Fox News’ Allison Barrie lauded the F-35 program recently, saying:
Last Friday, the U.S. Marine Corps’ VMFAT-501 training squadron in Florida’s Eglin AFB launched its first F-35B eight-ship, flew a mission, hot-pit refueled and went back up again. This mission is the latest in a series of promising steps forward for the F-35.
The F-35 Joint Strike Fighter, the stealth fighter of the future for the U.S. and many of its allies, has achieved many developmental milestones recently. While many decry the new fighter as unnecessary and too expensive, the plane offers unprecedented capabilities for the U.S. military both in terms of warfighting and cost-effective operations.

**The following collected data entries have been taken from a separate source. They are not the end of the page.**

WCs₂O₄ (Pnma, orthorhombic), (001) surface plane, Cs termination above 2 O, from the bulk band edges | HSE06 hybrid DFT | electron affinity (EA) 0.06 eV
Al₂TeS₂ (I4₁md, tetragonal), (110) surface plane, S termination above Al, from the bulk band edges | r2SCAN+rVV10 | electron affinity (EA) 2.65 eV
GdBa₂Cl₇ (P2₁/c, monoclinic), (102) surface plane, 2 Cl termination above Cl, from the bulk band edges | HSE06 hybrid DFT | electron affinity (EA) 2.26 eV
AlMgBO₄ (Pnma, orthorhombic), (100) surface plane, Mg termination above 2 O, from the bulk band edges | HSE06 hybrid DFT | electron affinity (EA) -1.80 eV
Ti₇HfBa₈O₂₄ (I4mm, tetragonal), (110) surface plane, a half-occupied layer of O termination above Ba₄Ti₄O₄, from the bulk band edges | r2SCAN meta-GGA | electron affinity (EA) 3.02 eV
ZnSr₂N₂ (I4/mmm, tetragonal), (101) surface plane, Sr termination above N, from the bulk band edges | r2SCAN meta-GGA | electron affinity (EA) 0.73 eV
U₂Cs₂O₇ (C2/m, monoclinic), (001) surface plane, Cs termination above O, from the bulk band edges | HSE06 hybrid DFT | electron affinity (EA) 1.46 eV
SnIn₂Te (I4̄2d, tetragonal), (101) surface plane, a half-occupied layer of In termination above Sn, from the bulk band edges | r2SCAN+rVV10 | electron affinity (EA) 4.30 eV
Pb3P2S8 (P213), (100) surface, ending in S (out of 3 S) over S, Pb, 2 S (out of 3 S) and P, from the bulk band edges | HSE06 hybrid DFT | electron affinity (EA) 3.47 eV
Bi2InCrO6 (P21/c), (10-1) surface, ending in O over O, from the bulk band edges | r2SCAN+U | electron affinity (EA) 3.07 eV
C₁₀H₈Br₄CdN₂ (P2₁/c, monoclinic), (112̄) surface plane, HBr (out of HBr₂) termination above N, from the bulk band edges | r2SCAN+rVV10 | electron affinity (EA) 3.13 eV
PdBaNaH₃ (P6₃/mmc, hexagonal), (101̄1) surface plane, a half-occupied layer of Na termination above BaH, from the bulk band edges | HSE06 hybrid DFT | electron affinity (EA) 0.59 eV
YIrO4 (P21/c), (10-1) surface, ending in 2 O over O, from the bulk band edges | HSE06 hybrid DFT | electron affinity (EA) 5.52 eV
BaNO₃Cl (Pnma, orthorhombic), (101) surface plane, 3 O termination above Ba, from the bulk band edges | HSE06 hybrid DFT | electron affinity (EA) 2.70 eV
Zn₃CdO₄ (Pmn2₁, orthorhombic), (100) surface plane, CdZnO₂ termination above O, from the bulk band edges | r2SCAN meta-GGA | electron affinity (EA) 4.88 eV
IrCuCa₃O₆ (C2/c, monoclinic), (111̄) surface plane, Ca termination above CaO₂, from the bulk band edges | HSE06 hybrid DFT | electron affinity (EA) 2.12 eV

When Ag₅Ni₆Ir (Immm) is calculated with DFT (PBEsol), the formation energy from the elements is 0.3 eV/atom.
We ran DFT (PBEsol) on In₇Au₂Ba₃ (R3̄m) and found that its formation energy from the elements is -0.5 eV/atom.
We ran HSE06 hybrid DFT on Ba3In2Sn3 (Cmcm) and found that its formation energy from the elements is -0.6 eV/atom.
When IrZrScMg (F4̄3m) is calculated with optB86b-vdW (remark: doubtful: it includes the strain energy of another functional's geometry), the formation energy from the elements is -0.5 eV/atom.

First-principles data

| crystal | space group | case | functional | remark | result |
|---|---|---|---|---|---|
| Li₂O(001) surface | P4₂/mnm | 9.2 Å slab | rigid-ion Morse (force field) | - | surface energy per unit area 1.03 J/m² |
| LaPt₃Sn | P2 | Al atom occupying a Sn lattice site (Al_{Sn}), 1-in-6 replacement | HSE06 | doubtful: it includes the strain energy of another functional's geometry | substitution energy E_sub -0.69 eV |
| CeNiAlSi3 | Cmcm | - | PET-OMat-S (machine-learned potential) | doubtful: it relaxed to a cell whose proportions differ from the given one's by over 8% | volume per atom 16.3 Å³/atom |
| Ti₂RuCoSi₂(100) surface | Pmn2₁ | 3.8 Å slab | r2SCAN | - | surface energy per unit area 2.40 J/m² |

The F-35B variant Barrie discussed has short takeoff and landing capabilities, meaning it can take off on amphibious ships, smaller aircraft carriers, or short runways. This will enable the U.S. Marine Corps and the U.K. Royal Air Force and Navy to replace their aging fleets of Harrier jets.
The F-35 represents more than merely a one-to-one replacement though, as it is more capable than legacy craft in a number of ways. While Barrie primarily focuses on the significant advances in stealth technology, the F-35 also incorporates electronic warfare capabilities not found on its predecessors, a visual array that gives pilots a 360-degree field of vision and advances in speed and weapons systems. As a result, the three F-35 variants—including also the conventional landing and takeoff “A” for the U.S. Air Force and allies, and the carrier variant “C” for the U.S. Navy—will also replace F-16s, F/A-18s, EA-6Bs, F-111s, and A-10s.
Another way the F-35 will be a game-changing asset to the U.S. military lies in its advanced communications systems. The plane is able to communicate across the allied partners’ fighters, transfer information to logistics vehicles, and operate with the Aegis weapons system to create a command and control platform. In these ways, the F-35 as a fleet will create a network that serves operations beyond its own combat mission.
The F-35 will be cost-effective and sustainable in the long run as well as effective in performing its missions. This is also due to the joint nature of the program. As Second Line of Defense’s Robbin Laird explains, the F-35 takes advantage of a “global supply chain.” Thirty percent of the plane is built by the prime contractor and much of the other 70 percent is spread across international suppliers. This, combined with the shared cost burden across the partner nations, means production of the F-35 will be more sustainable.
The cooperative aspect of the F-35’s sustainment will in turn create a capability advantage. As Laird puts it, “[B]ecause the planes are the same, and there is 80% commonality across all three variants, an Australian supply hub can support allies throughout the region including the United States.”
Hypothetically any one F-35 could land in any one partner nation to receive maintenance or refueling. For the U.S., this will create less need to transport parts and labor across the globe to keep its fighters in working order.
The F-35 Joint Strike Fighter has greatly emphasized the “joint” part of its name. The program is taking advantage of cost sharing, allies’ trust and relationships, and enhanced communication with other military platforms to integrate it in a new and unique way. The U.S. and its allies should continue their commitment to the program to ensure that it matures responsibly and successfully.